You'd feel this way, too, if you're on a plane full of snakes. An airline passenger reacts to the slithery critters in the horror-comedy flick Snakes On A Plane.

Snakes On A Plane is the fabulous phenom that fizzled.

Now the filmmakers, and the New Line Cinema studio executives who backed SNOP, are hoping that the DVD will soar and save their asses from the venom of failure.

The widescreen-only DVD, part of the New Line Platinum Series, arrived this week. It was slipped into pebbled cardboard sleeves that feel like a snake's smooth scales. It comes in either burnt orange or black. The contents are the same. The discs are fully loaded with bonus materials.

David Ellis' movie, which stars Samuel L. Jackson as an FBI agent trying to save a plane-load of passengers from a slithering mass of hyperactive poisonous snakes on a flight from Honolulu to Los Angeles, combines genres.

It is part disaster flick. Think Airport and its clones. It is part snake horror-comedy. Combine Anaconda and Airplane!. And it is part pure terror.

Conjure A Nightmare On Elm Street, with fangs instead of Freddy's fingers to haunt your dreams and rip your flesh.

"A lot of people don't like flying," Jackson deadpans in the DVD documentary, Pure Venom: The Making Of Snakes On A Plane. "Most people don't like snakes. ... Have a nice flight!"

Snakes On A Plane became a phenomenon because of organic Internet buzz. Free of machinations by the studio, Internet geekboys and geekgirls seized hold of the title and its basic premise and started the buzz.

This frenzy generated loopy comic strips, homemade video clips, blogging threads, snakes-on-something picture postings and mock alternate movies. Those included Raccoons On A Space Shuttle, Cows On A Popemobile, Hedgehogs On A Hummer and Sheep On A Skateboard.

In the comic strip, Jackson's now-famous piece of mothereffing dialogue was introduced. So was the notion the movie should be gory, sexually transgressive and rudely funny.

"We get this sense that the moviemakers are willing to interact with us and work with us to make their film the film we want to see," fanboy Michael Ryan says on the DVD.

Sure enough, in the movie, Jackson declares: "Enough is enough! I have had it with these motherf-----g snakes on this motherf-----g plane! Everybody strap in."

But the theatrical release was a bitter disappointment, considering the hype. It generated a modest $15 million on opening weekend, far less than expected, considering the now-empty prediction that Snakes On A Plane would revolutionize Hollywood marketing. In total, it earned just $34 million in North America, $59 worldwide, with a $33 million production budget. That is lousy.

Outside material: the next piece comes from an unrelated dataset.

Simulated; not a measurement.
{"formula": "Ba2NiH6", "space_group": "Cmce", "property": "refractive index and optical absorption", "method": {"name": "r²SCAN by independent particles, moved to HSE06's gap, without excitons, local fields, phonons or spin–orbit coupling", "program": "dft"}, "notes": ["The onsets share the error of HSE06's gap. In our tests on eight compounds of Cr, Fe, Co or Ni without moments, HSE06's gap was always wider than the measured one, by 0.5 to 2.3 eV, about as much as it lay above plain r²SCAN's.", "Coordinates of k are in the reciprocal axes of the conventional cell.", "The remaining notes are on the crystal's structure and ground state.", "The gap in r²SCAN is typically 20 to 30% too narrow, by our tests."], "caution": "Some of these results are doubtful; see the notes after them.", "values": {"refractive_index_at_long_wavelengths": 2.21, "electronic_permittivity": 4.89, "refractive_index_at_589_nm": 2.48, "refractive_index_at_589_nm_by_polarisation": {"along a": 2.1, "along b": 2.65, "along c": 2.65}, "birefringence_at_long_wavelengths": 0.265, "birefringence_at_589_nm": 0.546, "abbe_number": null, "onset_of_direct_absorption_at_1_per_μm_eV": 2.7, "onset_above_band_gap_eV": 0.01, "onset_of_direct_absorption_at_10_per_μm_eV": 2.75, "direct_absorption_at_589_nm_per_μm": 0, "efficiency_of_an_ideal_solar_cell_0.5_μm_thick_by_direct_absorption_percent": 8.8}, "structure": {"cell": {"a": 14.641, "b": 5.801, "c": 5.801}, "sites": [["Ba", "8d", 0.3606, 0, 0], ["Ni", "4a", 0, 0, 0], ["H", "8d", 0.1045, 0, 0], ["H", "8e", 0.25, 0.2501, 0.25], ["H", "8f", 0, 0.189, 0.189]], "relaxed_in": "r²SCAN", "starting_structure": "a guess, made by putting other elements into another crystal's structure, and relaxing or resizing it with learned potentials"}, "ground_state": {"method": "r²SCAN", "program": "dft", "energy_above_hull_meV_per_atom": 0, "magnetic_order": "none"}, "notes_on_the_results": {"notes": ["The shift to HSE06's gap, of 1.40 eV, is probably set by d or f levels. It would then be false for the other transitions, and this spectrum far from the real one.", "Every transition is moved up by 1.40 eV, which makes the least direct gap 2.70 eV, as in HSE06. That is also its band gap, to within 0.02 eV.", "The transition across r²SCAN's least direct gap, at a point near k = (1, 0, 0.43), is weak: its Kane energy 2|p|²/m is 0.65 eV, as a mean over polarisations (0.00 along a, 0.00 along b and 2.0 along c). No transition at that point up to 3.0 eV higher has a mean Kane energy of 1 eV. But absorption is strong just above that gap, so the transition across the least direct gap doesn't describe the edge.", "Some polarisation reaches 1 per μm at 2.70 eV, and at 3.59 eV all of them do, a spread of 0.89 eV. By axis, it is first reached at 3.59 eV along a, 2.70 eV along b and 2.70 eV along c.", "Up to 10 eV, the mean ε₂, smoothed by 0.1 eV, has peaks of 11 at 3.0 eV, 2.1 at 4.9 eV, 5.0 at 6.4 eV and 4.8 at 8.7 eV.", "The mean index rises by 0.4591 from 656 to 486 nm, for an Abbe number of 3.2, which doesn't count, since the crystal absorbs at or near those wavelengths.", "Sunlight (AM1.5G) offers 4.1 mA/cm² above the band gap of 2.69 eV, of which a film 500 nm thick on a mirror, with no reflection at its front, absorbs 4.0. With only the radiative loss of a perfect absorber with that gap, a film's efficiency would be 8.8%. That is as uncertain as the absorption near the edge.", "The shift exceeds the gap that it corrects, so the strength of the absorption near the edge is uncertain."], "on_the_method": {"known_error": "In our test on pyrite, in which so large a shift was set by d levels, this method put the edge of absorption over 1 eV too high."}}, "run_times": {"this_property": ["HSE06 single point with band energies (18 atoms, 75 k-points, bands at 10 k-points): 29 s on 16 vCPUs (Intel Xeon).", "r²SCAN single point with independent-particle optics (18 atoms, 72 k-points, 128 bands, k·p interpolation between the k-points): 2.2 min on 4 vCPUs (Intel Xeon).", "r²SCAN single point with independent-particle optics (18 atoms, 72 k-points, 1 k-point for the optics, 54 empty bands): 28 s on 4 vCPUs (Intel Xeon).", "Together these used 18 vCPU-minutes."]}}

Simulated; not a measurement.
{"formula": "CsAcCoO4", "space_group": "P2_1/m", "property": "effective masses", "method": {"name": "r²SCAN+U without spin–orbit coupling or phonons, as the bare bands' conductivity masses, averaged over each edge's carriers at 300 K", "program": "The DFT code and BoltzTraP2 26.3.1"}, "notes": ["A carrier's mass is the harmonic mean over directions.", "The distance to the next band is the least at one k-point, among the states within 0.1 eV of the edge.", "The masses are averaged over magnetic domains.", "Spin–orbit coupling on its heavy atoms can change the masses markedly.", "The moments are held in their order, which a real crystal may have lost at 300 K. Another order, even of nearly the same energy, can halve or double a heavy mass.", "Values are capped at 50 mₑ. A heavier mass is only rough, and the interpolation's noise can make it far too light.", "These masses can depend strongly on the U, and with the same U two codes differed by a quarter in one of our tests. Real carriers in such a crystal may hop as small polarons, which are left out.", "The remaining notes are on the crystal's structure and ground state.", "In our tests on oxides, the gap in r²SCAN with a U missed measured ones by 0.5 eV on average, and was about as often too wide as too narrow.", "r²SCAN+U can choose the wrong magnetic order, or give one to a crystal that really has none."], "caution": "Some of these results are doubtful; see the notes after them.", "structure": {"cell": {"a": 6.199, "b": 5.858, "c": 8.138, "beta": 106.1}, "sites": [["Cs", "2e", 0.2219, 0.25, 0.4328], ["Co", "2e", 0.728, 0.25, 0.8322], ["Ac", "2e", 0.2655, 0.25, 0.9435], ["O", "2e", 0.9105, 0.25, 0.6982], ["O", "2e", 0.9112, 0.25, 0.0465], ["O", "4f", 0.4602, 0.5126, 0.1821]], "relaxed_in": "r²SCAN+U (U = 2.3 eV on Co)", "starting_structure": "a calculated one from the Alexandria database"}, "values": {"electron_mass_mₑ": "over 50", "electron_masses_by_direction_mₑ": {"at 6° from the normal to the bc plane": 29, "at 6° from c": "over 50", "along b": "over 50"}, "electron_density_of_states_mass_mₑ": 20, "effective_density_of_conduction_states_at_300_K_per_cm3": 2.2e+21, "distance_to_the_next_conduction_band_of_its_spin_eV": 0.0, "hole_mass_mₑ": 37, "hole_masses_by_direction_mₑ": {"at 9° from the normal to the bc plane": 25, "at 9° from c": 44, "along b": "over 50"}, "hole_density_of_states_mass_mₑ": 21, "effective_density_of_valence_states_at_300_K_per_cm3": 2.4e+21, "distance_to_the_next_valence_band_of_its_spin_eV": 0.0}, "ground_state": {"method": "r²SCAN+U", "program": "dft", "energy_above_hull_meV_per_atom": 74, "magnetic_order": "antiferromagnetic"}, "notes_on_the_results": {"notes": ["Electrons: 29.4 mₑ at 6° from the normal to the bc plane, 110 at 6° from c and 250 along b, with a harmonic mean of 64. Their density-of-states mass, with all bands and valleys, is 19.6 mₑ. At the edge's own wavevector, the next band of its spin lies 0.03 eV higher. Among the states within 0.1 eV of the edge, that vertical distance falls to zero.", "Holes: 24.6 mₑ at 9° from the normal to the bc plane, 44.0 at 9° from c and 53 along b, with a harmonic mean of 36.5. Their density-of-states mass, with all bands and valleys, is 20.9 mₑ. At the edge's own wavevector, the next band of its spin lies 0.02 eV lower. Among the states within 0.1 eV of the edge, that vertical distance falls to zero.", "The gap of these bands, 1.89 eV, is well under HSE06's, 3.17, but HSE06 can overstate the gaps of such compounds, so either may be the nearer.", "The magnetic cell is twice as large as the crystal's primitive cell. That folds the bands, so the next band can be the same one, brought from another wavevector.", "A check of the slopes at some points suggests that the interpolation makes the holes about 13% too heavy."], "on_the_method": {"known_error": "We have no test on magnets or on bands as narrow as its electrons' and holes', whose masses depend strongly on the functional and the U, and whose real carriers often hop as small polarons."}}, "run_times": {"this_property": ["r²SCAN+U single point with band energies, 5 runs (28 atoms, 80 k-points, spin-polarised): from 2.0 min (bands at 2 k-points) to 10 min (bands at 320 k-points) on 16 vCPUs, summing to 26 min.", "BoltzTraP2, band interpolation and Boltzmann transport (28 atoms, 26 bands, 226 irreducible k-points): 8 s on 4 vCPUs (AMD EPYC).", "Together these used 6.9 vCPU-hours."]}}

New Line made a critical mistake. Executives refused to pre-screen SNOP for critics in the U.S. and forced the Canadian distributor, Alliance Atlantis, to do the same here.

Stupid, stupid, stupid. Especially because SNOP actually generated gung-ho reviews once critics got at it (including the Toronto Sun's own Jim Slotek). And those that didn't "get it" as camp comedy were easily dismissed.

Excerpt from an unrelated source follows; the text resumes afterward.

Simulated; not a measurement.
{"formula": "Ce2(CN2)NCl", "space_group": "Cmmm", "property": "electric field gradients and quadrupole couplings", "method": {"name": "r²SCAN", "program": "dft", "known_error": "In our tests on 74 crystals, none a known magnet or with a U, 83 quadrupole couplings lay typically 10% from the measured ones, but small ones can be far off, and in four salts with nearly degenerate d orbitals Fe's Mössbauer splittings were mostly 1.6 to 3 times too large."}, "notes": ["The gradients are for atoms at rest. Vzz is the tensor's principal value of largest size. A coupling is the size of eQVzz/h, for the isotope's tabulated quadrupole moment Q (Stone, IAEA, INDC(NDS)-0833, 2021). A site's number counts its element's sites in the structure's order.", "Spin–orbit coupling is left out, which can move the gradients at and beside Ce. In our tests it moved some heavy elements' by next to nothing, and Bi's in Bi₂Se₃ by over half.", "The gradients are those of the magnetic state, whose order, uneven filling of the orbitals or slight distortion can give a site a gradient or an asymmetry that the structure's symmetry forbids. Where it makes a site's atoms differ, the largest is given. An NQR line leaves out the hyperfine field of that order, which would split it.", "The remaining notes are on the crystal's structure and ground state.", "r²SCAN leaves the 4f electron of trivalent Ce at the Fermi level, which can make an insulator a metal. A partly filled 4f shell has several states in r²SCAN, and a calculation can end in one that is up to 0.1 eV per atom above the lowest.", "Beside the open 4f shell of trivalent Ce, Eu or Yb, the gap in r²SCAN usually opens at the 4f levels, and was 4 to 8 times too narrow in our tests on five oxides.", "r²SCAN can choose the wrong magnetic order, or give one to a crystal that really has none."], "caution": "The crystal's structure or ground state is in some doubt; see the notes after the results.", "structure": {"cell": {"a": 9.445, "b": 13.356, "c": 3.887}, "sites": [["Ce", "4g", 0.2101, 0, 0], ["Ce", "4j", 0, 0.3649, 0.5], ["C", "4e", 0.25, 0.25, 0], ["N", "4h", 0.3438, 0, 0.5], ["N", "8p", 0.173, 0.3238, 0], ["Cl", "4j", 0, 0.1232, 0.5]], "relaxed_in": "r²SCAN", "starting_structure": "a measured one from the Crystallography Open Database"}, "values": {"sites": {"Ce1": {"Vzz_1e21_V_per_m2": null}, "Ce2": {"Vzz_1e21_V_per_m2": null}, "C": {"Vzz_1e21_V_per_m2": -4.0, "asymmetry": 0.05}, "N1": {"Vzz_1e21_V_per_m2": 0.79, "asymmetry": 0.17, "isotope": "14N", "quadrupole_coupling_size_MHz": 0.392, "highest_NQR_line_MHz": 0.31}, "N2": {"Vzz_1e21_V_per_m2": 1.43, "asymmetry": 0.25, "isotope": "14N", "quadrupole_coupling_size_MHz": 0.709, "highest_NQR_line_MHz": 0.576}, "Cl": {"Vzz_1e21_V_per_m2": 1.32, "asymmetry": 0.15, "Vzz_axis": "at 50° to its shortest bond (to Ce)", "isotope": "35Cl", "quadrupole_coupling_size_MHz": 2.62, "highest_NQR_line_MHz": 1.31}}}, "ground_state": {"method": "r²SCAN", "program": "dft", "energy_above_hull_meV_per_atom": 0, "magnetic_order": "ferromagnetic", "kind_of_order_is_decided_in_this_method": false}, "notes_on_the_results": {"notes": ["In 10²¹ V/m², Vzz comes out as −11.7 (asymmetry 0.10) at Ce1 and +7.09 (asymmetry 0.79) at Ce2. That isn't given as a value, since the f shell may be partly filled, and this calculation can't be relied on for which of its orbitals are filled.", "By Löwdin's projections, Cl's p orbital along the axis of Vzz holds 1.83 electrons, and the two across it 1.84 each on average. These counts move charge from anions to cations, so they compare only between sites with like neighbours, and to about 0.03 electron. In our tests an imbalance of under 0.2 electron followed the gradient poorly.", "The remaining notes are on the crystal's structure and ground state.", "The magnetic order is undecided, since an order that lay near or below parallel spins in rougher runs has no final run on this structure.", "A distortion to a lower symmetry shifts atoms by up to 0.02 Å, which is averaged out in the structure that is given."]}, "run_times": {"this_property": ["r²SCAN single point with electric field gradients (28 atoms, 96 k-points, spin-polarised): 15 min on 16 vCPUs (AMD EPYC).", "r²SCAN single point (28 atoms, 96 k-points, spin-polarised): 17 min on 16 vCPUs (AMD EPYC).", "Together these used 8.4 vCPU-hours."]}}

Seems that New Line still makes marketing mistakes: You can't tell from the snake sleeve on the DVDs that they come fully loaded. Stupid, stupid, stupid. Especially because the contents are good.

The doc Meet The Reptiles is a 13-minute intro to those gorgeous real reptiles used on set. The chief snake handler is Jules Sylvester, who started with Born Free in 1964.

Among his associates on SNOP is Canadian Brad McDonald, who lovingly introduces us to a rare Boelens python and a 350-pound Burmese python, among other creatures.

DVD director Katy Leigh has other showpieces. There is a group commentary led by Ellis and Jackson, 12 minutes of deleted/extended scenes (among them a deflated alternative ending), the 18-minute making-of doc Pure Venom and the five-minute special effects featurette.

There is something else, something unique. New Line smartly offers Snakes On A Blog, a 10-minute takeout on the bloggers.

They are shown in action at home and then at the SNOP premiere at Mann's Chinese in L.A. They demonstrate how new media changes public tastes.

Now all that has to happen is for that Internet buzz they created to finally pay off for SNOP on DVD.